◆ WORK TO BE COMPLETED ◆
Using the text on data remediation, explain in one to three sentences why every organization should, in theory, have a data remediation policy.
TEXT: Begin
Data security 101: Remediating sensitive data
With the right policies, strategies, and tools, your data remediation program can keep your sensitive data compliant, secure, and useful.
What is Data Remediation?
Data is the modern organization’s most valuable asset. However, this is often only true if the data is correct and protected against unauthorized access. If customer information, intellectual property, or other sensitive data is leaked, an organization may lose its competitive advantage and incur legal and regulatory penalties.
Data remediation is the process of ensuring that the data in a company’s possession meets its needs. This includes correcting errors and omissions in the data and ensuring it is properly protected against unauthorized access or potential breach.
A data remediation policy should include plans for both ensuring the completeness and correctness of data and its security. This blog focuses on the security side of data remediation, including classifying data and ensuring that it is protected in accordance with the requirements for its classification type.
When do you need a data remediation strategy and policy?
In theory, every organization should have a data remediation policy because every company has data that should be properly managed and protected. However, certain events may make it even more important to create or update a data remediation policy, including:
- Compliance and regulatory changes: Most companies are subject to at least one law or regulation that mandates the protection of sensitive customer data. Companies may also voluntarily seek compliance with various standards, such as ISO 27001 or SOC2, that have security requirements. Suppose a new regulation implements data security requirements, data retention or deletion rules, or grants data subjects the right to correct or modify their data. In that case, it implicitly requires a company to have a data remediation policy to manage compliance with these requirements. In addition, if new laws are introduced, certification requirements change, or existing regulations are updated, then the corporate data remediation policy should be updated to ensure compliance.
TEXT: End
LISTED RECORDS: Begin
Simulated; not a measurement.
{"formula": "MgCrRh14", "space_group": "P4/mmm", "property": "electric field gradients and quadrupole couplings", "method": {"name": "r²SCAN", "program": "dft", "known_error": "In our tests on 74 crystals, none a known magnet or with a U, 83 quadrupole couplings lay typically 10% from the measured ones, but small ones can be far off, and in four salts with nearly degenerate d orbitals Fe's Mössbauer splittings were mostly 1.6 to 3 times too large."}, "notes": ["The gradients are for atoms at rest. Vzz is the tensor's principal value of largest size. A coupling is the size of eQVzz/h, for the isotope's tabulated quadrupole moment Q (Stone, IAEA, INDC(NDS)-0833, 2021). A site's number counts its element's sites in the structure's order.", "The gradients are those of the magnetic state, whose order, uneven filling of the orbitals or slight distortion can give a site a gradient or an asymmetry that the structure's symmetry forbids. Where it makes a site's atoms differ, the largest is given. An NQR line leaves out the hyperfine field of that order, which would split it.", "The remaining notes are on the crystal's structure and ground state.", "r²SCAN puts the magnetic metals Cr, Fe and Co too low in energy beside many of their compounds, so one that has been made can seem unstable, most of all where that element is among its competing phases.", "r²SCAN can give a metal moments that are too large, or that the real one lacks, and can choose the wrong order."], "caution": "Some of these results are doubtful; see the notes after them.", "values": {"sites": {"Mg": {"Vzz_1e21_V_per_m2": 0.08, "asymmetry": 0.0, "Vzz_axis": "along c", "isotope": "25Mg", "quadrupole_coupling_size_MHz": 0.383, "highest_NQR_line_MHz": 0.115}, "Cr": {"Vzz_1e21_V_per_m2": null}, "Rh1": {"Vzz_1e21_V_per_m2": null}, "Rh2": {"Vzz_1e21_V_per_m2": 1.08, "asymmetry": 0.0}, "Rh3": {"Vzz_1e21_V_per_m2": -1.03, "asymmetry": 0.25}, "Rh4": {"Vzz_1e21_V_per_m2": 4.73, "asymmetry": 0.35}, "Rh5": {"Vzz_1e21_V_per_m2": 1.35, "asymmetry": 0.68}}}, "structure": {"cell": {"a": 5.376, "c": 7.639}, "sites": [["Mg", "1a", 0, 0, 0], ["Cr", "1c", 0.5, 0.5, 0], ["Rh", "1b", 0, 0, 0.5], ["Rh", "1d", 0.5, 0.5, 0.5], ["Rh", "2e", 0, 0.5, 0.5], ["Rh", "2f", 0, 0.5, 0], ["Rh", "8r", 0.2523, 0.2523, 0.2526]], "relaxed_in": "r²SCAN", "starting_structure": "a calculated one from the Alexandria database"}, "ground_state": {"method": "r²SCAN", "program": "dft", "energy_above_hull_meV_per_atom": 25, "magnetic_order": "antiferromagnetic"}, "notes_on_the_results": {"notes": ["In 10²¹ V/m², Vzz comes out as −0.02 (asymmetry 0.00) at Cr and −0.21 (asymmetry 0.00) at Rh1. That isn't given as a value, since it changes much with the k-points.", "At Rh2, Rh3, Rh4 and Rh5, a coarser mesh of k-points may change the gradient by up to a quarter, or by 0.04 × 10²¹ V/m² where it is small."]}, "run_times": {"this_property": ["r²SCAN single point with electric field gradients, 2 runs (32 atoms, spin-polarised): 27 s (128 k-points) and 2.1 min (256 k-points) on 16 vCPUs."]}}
LISTED RECORDS: End
LISTED RECORDS: Begin
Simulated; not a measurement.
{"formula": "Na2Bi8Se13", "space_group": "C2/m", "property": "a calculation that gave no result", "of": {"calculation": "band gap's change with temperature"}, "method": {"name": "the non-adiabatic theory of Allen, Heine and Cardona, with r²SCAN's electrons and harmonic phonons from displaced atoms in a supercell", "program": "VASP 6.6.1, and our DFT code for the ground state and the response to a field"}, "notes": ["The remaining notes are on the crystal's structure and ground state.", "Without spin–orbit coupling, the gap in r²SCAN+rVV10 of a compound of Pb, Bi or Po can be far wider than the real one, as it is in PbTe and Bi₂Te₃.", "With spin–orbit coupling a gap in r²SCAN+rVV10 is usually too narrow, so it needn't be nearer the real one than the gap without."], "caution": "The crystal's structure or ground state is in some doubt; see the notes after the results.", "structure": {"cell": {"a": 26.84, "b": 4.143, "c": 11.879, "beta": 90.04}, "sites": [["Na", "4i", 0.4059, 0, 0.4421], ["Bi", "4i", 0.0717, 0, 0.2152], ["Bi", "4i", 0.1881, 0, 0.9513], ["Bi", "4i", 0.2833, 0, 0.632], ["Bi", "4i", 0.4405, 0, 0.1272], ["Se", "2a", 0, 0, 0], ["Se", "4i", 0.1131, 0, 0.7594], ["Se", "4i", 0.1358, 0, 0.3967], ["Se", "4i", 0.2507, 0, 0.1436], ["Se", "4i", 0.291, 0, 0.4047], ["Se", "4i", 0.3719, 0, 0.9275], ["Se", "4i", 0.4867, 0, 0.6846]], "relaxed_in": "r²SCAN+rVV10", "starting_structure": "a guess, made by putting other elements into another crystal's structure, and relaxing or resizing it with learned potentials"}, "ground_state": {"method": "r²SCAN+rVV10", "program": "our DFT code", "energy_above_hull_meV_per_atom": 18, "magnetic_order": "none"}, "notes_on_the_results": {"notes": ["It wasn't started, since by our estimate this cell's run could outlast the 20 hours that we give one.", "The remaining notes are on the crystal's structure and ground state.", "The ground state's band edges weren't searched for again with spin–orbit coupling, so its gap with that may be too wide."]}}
LISTED RECORDS: End
LISTED RECORDS: Begin
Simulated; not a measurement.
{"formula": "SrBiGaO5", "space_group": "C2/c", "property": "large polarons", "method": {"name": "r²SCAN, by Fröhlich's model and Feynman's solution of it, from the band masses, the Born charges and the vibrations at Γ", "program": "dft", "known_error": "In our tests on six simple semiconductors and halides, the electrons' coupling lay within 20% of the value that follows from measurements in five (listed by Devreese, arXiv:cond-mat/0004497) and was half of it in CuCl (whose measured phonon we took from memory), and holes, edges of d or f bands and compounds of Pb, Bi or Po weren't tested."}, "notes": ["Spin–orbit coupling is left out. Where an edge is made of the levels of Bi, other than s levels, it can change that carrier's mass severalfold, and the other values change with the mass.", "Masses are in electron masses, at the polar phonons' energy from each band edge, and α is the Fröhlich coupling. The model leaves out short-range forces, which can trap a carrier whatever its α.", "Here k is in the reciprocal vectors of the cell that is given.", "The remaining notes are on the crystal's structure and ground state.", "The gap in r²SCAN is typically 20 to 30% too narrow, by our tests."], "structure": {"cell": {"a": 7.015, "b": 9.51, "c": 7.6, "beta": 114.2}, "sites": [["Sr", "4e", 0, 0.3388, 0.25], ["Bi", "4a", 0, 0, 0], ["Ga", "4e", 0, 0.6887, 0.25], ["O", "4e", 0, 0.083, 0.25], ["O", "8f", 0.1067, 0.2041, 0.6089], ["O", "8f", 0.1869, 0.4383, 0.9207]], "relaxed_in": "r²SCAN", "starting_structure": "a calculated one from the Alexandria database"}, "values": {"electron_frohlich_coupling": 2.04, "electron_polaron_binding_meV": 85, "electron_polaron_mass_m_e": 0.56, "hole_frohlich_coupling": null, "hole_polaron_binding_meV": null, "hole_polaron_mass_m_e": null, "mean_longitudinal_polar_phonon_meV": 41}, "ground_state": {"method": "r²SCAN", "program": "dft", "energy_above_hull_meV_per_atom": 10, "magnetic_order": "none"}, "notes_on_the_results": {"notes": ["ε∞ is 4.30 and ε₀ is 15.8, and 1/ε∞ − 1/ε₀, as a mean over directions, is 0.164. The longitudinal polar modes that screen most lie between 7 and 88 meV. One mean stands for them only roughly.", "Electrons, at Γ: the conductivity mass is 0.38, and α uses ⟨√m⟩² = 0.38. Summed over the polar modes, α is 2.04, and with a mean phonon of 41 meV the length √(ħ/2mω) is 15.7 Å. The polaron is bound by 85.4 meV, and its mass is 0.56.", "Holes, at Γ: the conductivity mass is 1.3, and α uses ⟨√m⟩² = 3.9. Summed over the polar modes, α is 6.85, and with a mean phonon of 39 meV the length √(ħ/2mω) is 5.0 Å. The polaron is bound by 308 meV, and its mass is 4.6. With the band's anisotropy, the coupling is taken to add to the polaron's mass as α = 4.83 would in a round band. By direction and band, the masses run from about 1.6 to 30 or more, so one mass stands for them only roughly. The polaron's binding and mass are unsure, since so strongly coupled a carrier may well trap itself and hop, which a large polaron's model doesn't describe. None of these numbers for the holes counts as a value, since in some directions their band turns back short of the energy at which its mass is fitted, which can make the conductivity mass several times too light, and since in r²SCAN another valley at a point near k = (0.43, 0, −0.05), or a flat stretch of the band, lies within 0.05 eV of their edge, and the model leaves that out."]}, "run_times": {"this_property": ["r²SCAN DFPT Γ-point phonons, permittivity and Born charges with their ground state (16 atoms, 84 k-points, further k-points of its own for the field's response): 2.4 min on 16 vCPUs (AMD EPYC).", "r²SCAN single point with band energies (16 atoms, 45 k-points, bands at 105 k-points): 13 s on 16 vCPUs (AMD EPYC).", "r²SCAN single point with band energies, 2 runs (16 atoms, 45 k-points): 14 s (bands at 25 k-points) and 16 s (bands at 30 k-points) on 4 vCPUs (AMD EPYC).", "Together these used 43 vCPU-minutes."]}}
LISTED RECORDS: End
◆ THE COMPLETED TASK ◆
In theory, every organization should have a data remediation policy because every company has data that should be properly managed and protected.